» **What to produce**:
Reproduce the data exactly; no word may be added or dropped.

--- Dataset excerpt Enclosed Below ---

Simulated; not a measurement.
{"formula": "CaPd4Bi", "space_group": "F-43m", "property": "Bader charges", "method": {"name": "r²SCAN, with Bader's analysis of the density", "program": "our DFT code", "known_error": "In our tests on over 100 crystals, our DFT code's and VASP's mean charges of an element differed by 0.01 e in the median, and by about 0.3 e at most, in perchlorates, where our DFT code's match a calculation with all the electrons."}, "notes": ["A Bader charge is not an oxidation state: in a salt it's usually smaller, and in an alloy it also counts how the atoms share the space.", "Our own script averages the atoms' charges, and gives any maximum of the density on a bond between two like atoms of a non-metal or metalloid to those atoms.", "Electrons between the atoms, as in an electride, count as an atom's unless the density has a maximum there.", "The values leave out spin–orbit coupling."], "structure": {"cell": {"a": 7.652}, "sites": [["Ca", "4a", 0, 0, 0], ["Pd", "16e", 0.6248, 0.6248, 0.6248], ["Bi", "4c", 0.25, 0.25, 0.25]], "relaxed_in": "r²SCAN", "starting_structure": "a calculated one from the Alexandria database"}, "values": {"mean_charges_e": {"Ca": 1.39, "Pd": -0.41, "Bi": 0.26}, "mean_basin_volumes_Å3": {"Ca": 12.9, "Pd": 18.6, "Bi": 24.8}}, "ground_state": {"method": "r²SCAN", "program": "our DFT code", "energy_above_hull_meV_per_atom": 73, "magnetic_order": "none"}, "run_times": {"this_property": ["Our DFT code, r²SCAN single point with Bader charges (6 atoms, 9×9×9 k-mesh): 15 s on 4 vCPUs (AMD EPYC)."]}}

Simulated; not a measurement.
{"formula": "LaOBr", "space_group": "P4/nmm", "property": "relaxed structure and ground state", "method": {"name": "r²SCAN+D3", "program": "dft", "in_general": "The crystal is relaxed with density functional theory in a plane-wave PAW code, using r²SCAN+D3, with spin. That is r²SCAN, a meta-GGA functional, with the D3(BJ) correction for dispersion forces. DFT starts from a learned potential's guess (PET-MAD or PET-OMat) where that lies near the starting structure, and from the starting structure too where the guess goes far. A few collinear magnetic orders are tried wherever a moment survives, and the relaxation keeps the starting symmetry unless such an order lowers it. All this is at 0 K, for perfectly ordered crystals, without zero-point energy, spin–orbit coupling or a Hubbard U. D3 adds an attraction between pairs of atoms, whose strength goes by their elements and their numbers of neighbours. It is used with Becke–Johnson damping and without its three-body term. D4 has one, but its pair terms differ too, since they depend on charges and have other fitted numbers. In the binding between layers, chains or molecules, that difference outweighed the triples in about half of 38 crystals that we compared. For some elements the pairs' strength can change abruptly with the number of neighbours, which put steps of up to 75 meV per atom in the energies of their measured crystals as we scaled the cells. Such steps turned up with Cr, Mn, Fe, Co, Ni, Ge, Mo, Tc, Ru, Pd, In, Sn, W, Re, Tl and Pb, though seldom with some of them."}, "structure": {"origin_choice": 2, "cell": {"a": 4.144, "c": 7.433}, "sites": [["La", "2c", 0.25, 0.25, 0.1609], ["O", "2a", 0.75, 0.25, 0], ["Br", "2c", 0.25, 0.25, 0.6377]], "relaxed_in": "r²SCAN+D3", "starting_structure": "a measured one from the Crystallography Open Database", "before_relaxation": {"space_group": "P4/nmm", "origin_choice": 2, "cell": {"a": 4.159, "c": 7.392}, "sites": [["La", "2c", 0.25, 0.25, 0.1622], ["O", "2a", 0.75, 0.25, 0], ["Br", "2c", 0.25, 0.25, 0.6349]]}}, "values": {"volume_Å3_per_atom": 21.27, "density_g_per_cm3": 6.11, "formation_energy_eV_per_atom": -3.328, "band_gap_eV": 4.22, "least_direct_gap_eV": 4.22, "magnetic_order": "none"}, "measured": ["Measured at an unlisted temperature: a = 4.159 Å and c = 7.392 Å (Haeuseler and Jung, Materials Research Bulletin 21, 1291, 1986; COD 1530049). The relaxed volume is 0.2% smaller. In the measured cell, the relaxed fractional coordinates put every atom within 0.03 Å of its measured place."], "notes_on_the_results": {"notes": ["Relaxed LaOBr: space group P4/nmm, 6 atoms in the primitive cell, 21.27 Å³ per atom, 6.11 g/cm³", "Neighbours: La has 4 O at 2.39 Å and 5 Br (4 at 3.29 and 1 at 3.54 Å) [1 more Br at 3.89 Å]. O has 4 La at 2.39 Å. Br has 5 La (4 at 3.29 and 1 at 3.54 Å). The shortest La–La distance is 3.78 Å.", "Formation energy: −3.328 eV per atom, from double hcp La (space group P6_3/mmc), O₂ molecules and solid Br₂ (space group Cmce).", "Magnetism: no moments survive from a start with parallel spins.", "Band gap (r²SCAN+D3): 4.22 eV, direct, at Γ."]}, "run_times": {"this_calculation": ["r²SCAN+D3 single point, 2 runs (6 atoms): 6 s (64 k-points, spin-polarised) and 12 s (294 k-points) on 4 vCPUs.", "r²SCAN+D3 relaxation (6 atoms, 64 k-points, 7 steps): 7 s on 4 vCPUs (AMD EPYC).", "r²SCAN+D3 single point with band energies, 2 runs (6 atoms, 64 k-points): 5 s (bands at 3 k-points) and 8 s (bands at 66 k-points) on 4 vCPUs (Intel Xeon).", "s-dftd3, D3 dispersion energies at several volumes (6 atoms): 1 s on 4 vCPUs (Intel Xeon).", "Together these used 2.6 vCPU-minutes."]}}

--- End of Enclosed Dataset excerpt ---

» **Your solution**:
Simulated; not a measurement.
{"formula": "CaPd4Bi", "space_group": "F-43m", "property": "Bader charges", "method": {"name": "r²SCAN, with Bader's analysis of the density", "program": "our DFT code", "known_error": "In our tests on over 100 crystals, our DFT code's and VASP's mean charges of an element differed by 0.01 e in the median, and by about 0.3 e at most, in perchlorates, where our DFT code's match a calculation with all the electrons."}, "notes": ["A Bader charge is not an oxidation state: in a salt it's usually smaller, and in an alloy it also counts how the atoms share the space.", "Our own script averages the atoms' charges, and gives any maximum of the density on a bond between two like atoms of a non-metal or metalloid to those atoms.", "Electrons between the atoms, as in an electride, count as an atom's unless the density has a maximum there.", "The values leave out spin–orbit coupling."], "structure": {"cell": {"a": 7.652}, "sites": [["Ca", "4a", 0, 0, 0], ["Pd", "16e", 0.6248, 0.6248, 0.6248], ["Bi", "4c", 0.25, 0.25, 0.25]], "relaxed_in": "r²SCAN", "starting_structure": "a calculated one from the Alexandria database"}, "values": {"mean_charges_e": {"Ca": 1.39, "Pd": -0.41, "Bi": 0.26}, "mean_basin_volumes_Å3": {"Ca": 12.9, "Pd": 18.6, "Bi": 24.8}}, "ground_state": {"method": "r²SCAN", "program": "our DFT code", "energy_above_hull_meV_per_atom": 73, "magnetic_order": "none"}, "run_times": {"this_property": ["Our DFT code, r²SCAN single point with Bader charges (6 atoms, 9×9×9 k-mesh): 15 s on 4 vCPUs (AMD EPYC)."]}}

Simulated; not a measurement.
{"formula": "LaOBr", "space_group": "P4/nmm", "property": "relaxed structure and ground state", "method": {"name": "r²SCAN+D3", "program": "dft", "in_general": "The crystal is relaxed with density functional theory in a plane-wave PAW code, using r²SCAN+D3, with spin. That is r²SCAN, a meta-GGA functional, with the D3(BJ) correction for dispersion forces. DFT starts from a learned potential's guess (PET-MAD or PET-OMat) where that lies near the starting structure, and from the starting structure too where the guess goes far. A few collinear magnetic orders are tried wherever a moment survives, and the relaxation keeps the starting symmetry unless such an order lowers it. All this is at 0 K, for perfectly ordered crystals, without zero-point energy, spin–orbit coupling or a Hubbard U. D3 adds an attraction between pairs of atoms, whose strength goes by their elements and their numbers of neighbours. It is used with Becke–Johnson damping and without its three-body term. D4 has one, but its pair terms differ too, since they depend on charges and have other fitted numbers. In the binding between layers, chains or molecules, that difference outweighed the triples in about half of 38 crystals that we compared. For some elements the pairs' strength can change abruptly with the number of neighbours, which put steps of up to 75 meV per atom in the energies of their measured crystals as we scaled the cells. Such steps turned up with Cr, Mn, Fe, Co, Ni, Ge, Mo, Tc, Ru, Pd, In, Sn, W, Re, Tl and Pb, though seldom with some of them."}, "structure": {"origin_choice": 2, "cell": {"a": 4.144, "c": 7.433}, "sites": [["La", "2c", 0.25, 0.25, 0.1609], ["O", "2a", 0.75, 0.25, 0], ["Br", "2c", 0.25, 0.25, 0.6377]], "relaxed_in": "r²SCAN+D3", "starting_structure": "a measured one from the Crystallography Open Database", "before_relaxation": {"space_group": "P4/nmm", "origin_choice": 2, "cell": {"a": 4.159, "c": 7.392}, "sites": [["La", "2c", 0.25, 0.25, 0.1622], ["O", "2a", 0.75, 0.25, 0], ["Br", "2c", 0.25, 0.25, 0.6349]]}}, "values": {"volume_Å3_per_atom": 21.27, "density_g_per_cm3": 6.11, "formation_energy_eV_per_atom": -3.328, "band_gap_eV": 4.22, "least_direct_gap_eV": 4.22, "magnetic_order": "none"}, "measured": ["Measured at an unlisted temperature: a = 4.159 Å and c = 7.392 Å (Haeuseler and Jung, Materials Research Bulletin 21, 1291, 1986; COD 1530049). The relaxed volume is 0.2% smaller. In the measured cell, the relaxed fractional coordinates put every atom within 0.03 Å of its measured place."], "notes_on_the_results": {"notes": ["Relaxed LaOBr: space group P4/nmm, 6 atoms in the primitive cell, 21.27 Å³ per atom, 6.11 g/cm³", "Neighbours: La has 4 O at 2.39 Å and 5 Br (4 at 3.29 and 1 at 3.54 Å) [1 more Br at 3.89 Å]. O has 4 La at 2.39 Å. Br has 5 La (4 at 3.29 and 1 at 3.54 Å). The shortest La–La distance is 3.78 Å.", "Formation energy: −3.328 eV per atom, from double hcp La (space group P6_3/mmc), O₂ molecules and solid Br₂ (space group Cmce).", "Magnetism: no moments survive from a start with parallel spins.", "Band gap (r²SCAN+D3): 4.22 eV, direct, at Γ."]}, "run_times": {"this_calculation": ["r²SCAN+D3 single point, 2 runs (6 atoms): 6 s (64 k-points, spin-polarised) and 12 s (294 k-points) on 4 vCPUs.", "r²SCAN+D3 relaxation (6 atoms, 64 k-points, 7 steps): 7 s on 4 vCPUs (AMD EPYC).", "r²SCAN+D3 single point with band energies, 2 runs (6 atoms, 64 k-points): 5 s (bands at 3 k-points) and 8 s (bands at 66 k-points) on 4 vCPUs (Intel Xeon).", "s-dftd3, D3 dispersion energies at several volumes (6 atoms): 1 s on 4 vCPUs (Intel Xeon).", "Together these used 2.6 vCPU-minutes."]}}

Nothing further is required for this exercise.